In February 2015, the city began an ambitious project to eventually connect every home and business in the city directly to an ultra-high-speed fiber optic network.
"Providing ultra-fast broadband and high-speed internet to folks is a huge economic development driver in this country. I don't care who the presidential candidate is, it's something they are all going to care about," Stambaugh said. "We're happy to be out in front of the pack on that and very delighted that presidential candidate Clinton gave us some props in the media."
On Tuesday evening, Stambaugh was in attendance at an open house at Ting, the internet service provider company that has partnered with the city to operate the fiber network as it grows — with a small pilot phase now complete, about 2,700 homes and businesses along the western side of the city and along Md. 31 will be connected with fiber over the course of the next 12 months.
"The city decided that we are not in the business of being an internet service provider, that's not what we do well; we do infrastructure really, really well," he said. "That's where the Ting partnership has been so crucial, they are the ones that are operating the network and ultimately selling services to our business owners and our residents."
Ting will be offering symmetrical gigabit internet service, which means download and upload speeds of 1 gigabyte of data per second, according to Valerie Giovagnoni, Ting's manager for Westminster. Monthly fees will range from $89 per month for residential service to $139 per month for businesses.
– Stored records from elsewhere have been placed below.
r2SCAN with HSE06's shift gives amorphous SnO2-ZnO (44 mol% ZnO, balance SnO2) (remark: a learned potential made the glass) a n at 633 nm of 2.084.
HSE06 predicts that W replacing Y (W_Y) in amorphous O60Y40 (remark: this method missed its lab check; a learned potential made the glass; only 2 of 5 sites gave a value) has a spread (1σ) across sites of the vertical defect level above Ev for charge +1 to 0 of 0.40 eV.
r2SCAN+rVV10 gives amorphous Sn44In29Zn17W10 oxide (remark: a learned potential made the glass; this method failed its lab check; its conductivities tend to be low) a thermal conductivity at 300 K from Allen-Feldman theory of 0.743 W/(m K) and a thermal diffusivity α at 300 K of 0.303 mm²/s.
r2SCAN+rVV10 gives amorphous La2O3–ZrO2–TiO2 (25 mol% La2O3, 38.7 mol% ZrO2, 36.2 mol% TiO2) (remark: a learned potential made the glass; this method failed its lab check; its conductivities tend to be low) a kAF (T = 600 K) of 0.982 W/(m K).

| formula | space group | case | theory | remark | result | measured |
|---|---|---|---|---|---|---|
| BiH$_{2}$NbO$_{6}$ | #148 | - | DFT-PBE | - | calculated smallest direct gap 1.452 eV | - |
| Mg$_{4}$N | #221 | - | DFT-PBEsol | without LO-TO splitting | top optical phonon 403 cm⁻¹ | - |
| MgO$_{2}$Sn | #74 | Imm2 order | TPSS | doubtful: it includes the strain energy of another functional's geometry | energy relative to the Imma order 0.002 meV/atom | - |
| ordered Li$_{0.5}$K$_{0.5}$TaO$_{3}$ | #146 | - | DFT-PBE | - | density 6.493 g/cm³; mean distance to the nearest neighbour 2.025 Å; lattice constant a 5.629 Å; lattice constant c 14.09 Å; mean distance from the K site to its 3 nearest neighbours 2.759 Å | - |
| Ga3As2P | I-4m2 | - | DFT-PBE | - | energy of formation -0.37 eV per atom | - |
| iron(III) vanadate (FeVO$_{4}$) | #65 | - | DFT-PBE | doubtful: it includes the strain energy of another functional's geometry | energy of formation -1.77 eV per atom | FeVO4 (P-1): formation enthalpy = -277.72 kcal/mol (298 K) |
| Au$_{2}$P$_{2}$Y | #139 | - | DFT-PBE | without LO-TO splitting | top optical phonon 305 cm⁻¹ | - |
| AgBrClNa | #160 | - | DFT-PBE | - | mean electron mass 0.31 electron masses | - |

bcc-Mo Σ17(530)[001] STGB (solute: B), interstitial, 3.46 solute atoms per nm²
functional: r²SCAN
remark: the solute changed the boundary's structure
minimum B-Mo distance: 2.27 Å
Bader charge on the boron solute: -1.03 e
change in grain boundary normal expansion with respect to the clean boundary: 0.13 Å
compound & space group & system & functional & result \\
\hline
Ag$_{2}$In & Immm & - & PET-OMat-S (machine-learned potential) & formation energy -0.04 eV per atom \\
NbNiP$_{2}$ & P6$_{3}$/mmc & - & DFT-HSE06 & formation energy -0.85 eV per atom \\
ordered LuTa$_{0.5}$Nb$_{0.5}$O$_{4}$ & P2 & - & DFT-PBEsol & mean electronic relative permittivity 4.973; long-wavelength refractive index (mean over directions) 2.230 \\
sodium hexachlorozirconate(IV) & R$\bar{3}$ & - & HISS+SOC & theoretical band gap 5.70 eV \\
Cd$_{2}$MgSSe$_{2}$ & Cmc2$_{1}$ & - & SOGGA11 & hole mass (harmonic mean over directions) 0.603 m_e \\
GeO$_{4}$Ti & I$\bar{4}$m2 & 1 + 1 superlattice & DFT-PBEsol & volume 11.1 Å³ per atom \\
zinc-blende BeS & F-43m & -1.5% biaxial strain in the (111) plane & QSGW & theoretical smallest direct gap 7.623 eV \\
Cs6Te2SeS & P3 & - & DFT-r2SCAN & static dielectric constant 7.3 \\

Q: What does r2SCAN+rVV10 give for TlSn2Br5 (I4/mcm, #140)?
A: The E_f is -0.9 eV per atom.

Task: estimate the r2SCAN+U result for Cs2Co3F12 (C2/m, #12).
Answer: density 3.91 g/cc and energy relative to competing phases 20 meV per atom

Q: What does r²SCAN give for TiCuSn (P63mc)?
A: The E_f is -0.2 eV per atom.

Q: What does r2SCAN+D3 give for Zr2CuH2 (I4/mmm, #139)?
A: The atomic volume is 12 Å3/atom.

The project of wiring up the whole city will take three to four years if all goes well, according to City Councilman Robert Wack, who spearheaded the infrastructure plan. As far as each resident or property owner is concerned, he said, the project comes in two parts — running the fiber to each address, for which the owner must grant access, and connecting the fiber into the house to begin service, which is done by Ting once a service is purchased.
"An important thing to keep in mind for the city's residents is that the installation of the fiber is free — it's only if they choose to take the service from Ting that they would actually have to pay something," Wack said. "The more people we get to sign up for the fiber installation, the cheaper we can get it done because we can get some volume discounts from the construction company."
In order to have the option to sign up for Ting services, a property owner must have the fiber run to their property by the city, and in order to have the fiber run to their property, they must sign an access agreement.
Even as a representative of a for-profit company that ultimately wants to sell services to residents, Giovagnoni said she tells people all the time to fill out the access agreement and get the fiber laid even if they never plan to use Ting; the person they could eventually sell their house to might have a different opinion.
"Everyone should do that, because it's future-proofing your home," she said.